Radio talk show host Howie Carr, whose tortuous contract negotiations have kept him in limbo between two stations, remains under contract with his current employer, WRKO-AM, a judge ruled today.

But the ruling, issued this morning by Suffolk Superior Court Judge Allan van Gestel, sharply ratchets up Carr’s salary to match the offer given by a competing radio station.

At issue is a contract that Carr signed with WRKO that was due to expire in late September. The station is owned by Entercom Boston.

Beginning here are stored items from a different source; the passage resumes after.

Computed values

Measurements on bulk NaNbO3 (Pbcm) find a smallest direct gap of 4.45 eV (295 K, spectroscopic ellipsometry). DFT-LDA predicts that the (11-20) surface of NaNbO3 (space group R3c) (5.4 Å film) has a calculated minimum direct band gap of 3.407 eV.
AM05 gives the (0001) surface of NaBi3 (space group P6_3/mmc) (5.6 Å film) an E_vac − EF of 3.40 eV.
GGA-PBEsol gives a sheet of InS a unit-cell parameter a of 3.843 Å and an out-of-plane distance between the outermost atoms of 5.157 Å.
DFT-LDA predicts that a 2D sheet of SnGeSb4Te8 (space group C2/m) (1 layer) has an EA of 4.42 eV.
GGA-PBEsol predicts that an In-for-Pd substitution (site 1 of 2) in NaPd3 (space group I4/mmm) (1 in 24) has a substitutional energy of -1.65 eV.
GGA-PBEsol gives K2Au3 (space group Immm) a DOS near EF (about ±0.2 eV) of 0.208 states/eV per atom.
As measured, Bi2Te3 (R-3m) has an electron affinity of 5.2 eV. HSE06@PBE gives a sheet of Bi2Te3 (space group R-3m) (2 layers) an EA of 4.24 eV.
GGA-PBEsol gives WCo (space group P-6m2) a unit-cell parameter a of 2.693 Å, a length of lattice vector c of 4.163 Å, a volumetric mass density of 15.42 g/cm³, a ⟨dNN⟩ of 2.598 Å and a minimum nearest-neighbour distance of 2.598 Å.
HSE predicts that CrNbO4 (space group I-4m2) has a magnetic moment of 0.50 μ_B/atom.
In the lab, RuSi (phase not stated) shows a formation enthalpy of -0.345 eV/atom (298 K). GGA-PBE predicts that CsCl-type RuSi has a formation energy of -0.63 eV per atom.
vdW-DF predicts that a 2D sheet of Hf2TiS3Se3 (space group Cm) (2 layers) (remark: doubtful) has an EA of 5.56 eV.
GGA-PBEsol gives an In-for-Zn substitution in Mg2CdZnTe4 (space group P3m1) (1 in 4) (remark: doubtful: the moment doesn't fit the electron count, so bands are partly filled on this k-mesh) a net spin magnetic moment per cell of 0.667 μ_B and a highest spin magnetic moment among all atomic sites of 0.152 μ_B.
GGA-PBEsol gives the (11-20) surface of MgZnTe2 (space group R3m) (4.4 Å film) a surface formation energy of 0.29 J m-2.
PET-MAD-S 1.6 (machine-learned potential) predicts that the (010) surface of Ga2Al3P4As (space group Cm) (5.8 Å film) has a surface formation energy of 0.97 J m-2.
r²SCAN+rVV10 gives Bi substituting for Te (4-fold site) in NaAlTe2 (space group Amm2) (1 in 18) (remark: doubtful: it includes the strain energy of another functional's geometry) a substitutional energy of 1.32 eV.
DFT-LDA gives a neutral Si vacancy (6-fold site) in Ge2SiN4 (space group R3m) (28-atom cell) (remark: doubtful: the moment doesn't fit the electron count, so bands are partly filled on this k-mesh) a calculated largest eigenvalue gap in the neighborhood of the Fermi level of 0.945 eV and a calculated E_LUMO − E_HOMO of 0.000 eV.
GGA-PBEsol predicts that a neutral O vacancy (next to 3 Mg and 1 Zn) in MgCdZn2O4 (space group P3m1) (32-atom cell, from the pure elements) has a defect formation enthalpy ΔHf of 5.20 eV.
PET-OMAD-S+D3(BJ) (machine-learned potential) predicts that CdMg3Se2Te2 (space group Cmm2) has a compression modulus of 44 GPa.
GGA-PBE gives Ca6AuMg (space group C2/m) a unit-cell parameter a of 12.45 Å, a b-axis length of 5.812 Å, a length of lattice vector c of 8.136 Å, a volumetric mass density of 2.752 g/cm³, a ⟨dNN⟩ of 3.184 Å and a conventional-cell β of 108.8 degrees.
DFT-LDA gives a slab model of the (001) surface of Na2CuInP2 (about 7 Å thick, with Li for the outermost Na) an ionisation energy of 3.46 eV.
r²SCAN gives the (110) surface of HfTiSi4 (space group F222) (8.4 Å film) a DOS near EF (about ±0.2 eV) of 0.544 states/eV per atom.
GGA-PBE predicts that a Pb-for-Bi substitution (site 2 of 2) in a sheet of ScBi2SbTe6 (1 in 4) (remark: doubtful: it includes the strain energy of another functional's geometry) has a substitutional energy of 0.19 eV.
r²SCAN predicts that Rb2SnF6 (space group P-3m1) (remark: doubtful: it includes the strain energy of another functional's geometry) has a formation energy of -2.99 eV per atom.
DFT-LDA predicts that a neutral Hg vacancy (site 1 of 2) in CdHg2Zn3Te6 (space group P3m1) (36-atom cell) has an average outward displacement of the defect's nearest neighbors of -0.388 Å and a maximum displacement of a host atom from its unrelaxed position of 0.412 Å.
DFT-LDA predicts that neutral antisite Sb on the Ge sublattice in a sheet of GeSb2Se2Te2 (28-atom cell, from the pure elements) (remark: doubtful: it includes the strain energy of another functional's geometry) has a defect formation enthalpy ΔHf of 0.34 eV.
GGA-PBEsol predicts that TaSi3C4 (space group P3m1) has a DOS near EF (about ±0.2 eV) of 0.355 states/eV per atom.
PBE0@PBE gives the (110) surface of chalcopyrite AgGaS2 (space group I-42d) (8.2 Å film) an EA of 3.72 eV.
GGA-PBEsol gives the (11-20) surface of InGa2Al2Sb5 (space group R3m) (4.4 Å film) a ⟨dNN⟩ of 2.634 Å, an extent of the slab's atomic coordinates along the surface normal of 3.103 Å and a minimum nearest-neighbour distance of 2.606 Å.
r²SCAN predicts that the (11-20) surface of RbTlSnF6 (space group P3m1) (12.4 Å film) has an EA of 2.46 eV.
DFT-LDA predicts that the (100) surface of SrAl4 (space group I4/mmm) (6.6 Å film) (remark: doubtful: it includes the strain energy of another functional's geometry) has a surface formation energy of 1.01 J m-2.
WC gives WGeSi (space group C2/m) a calculated bandgap energy of 0.00 eV.
rVV10 predicts that the (0001) surface of omega-phase Zr (11.4 Å film) has a DOS near EF (about ±0.2 eV) of 1.310 states/eV per atom.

Prior to its expiration, Carr fielded a lucrative contract from a suitor station, WTKK-FM, which reportedly has offered the popular talk show host and Boston Herald columnist $7 million over five years.

“Entercom, by exercising its right of first refusal, continued Carr’s services beyond the Sept. 19, 2007 original expiration date of the Agreement, upon the compensation arrangement and the term of employment offered by the other station,” van Gestel wrote in the seven-page ruling.
The judge sharply rejected Carr’s July 10 statement to the media that the Entercom contract transforms him into a “virtual indentured servant.”

“Carr is not, as he argues in his brief, ‘in essence [subject to] a lifetime employment agreement’ with Entercom,” the Judge wrote. “And wherever he legally finds himself, it is of his own conscious doing. He has not, as he publicly claims, been placed into some form of high-paid indentured servitude by this Court.”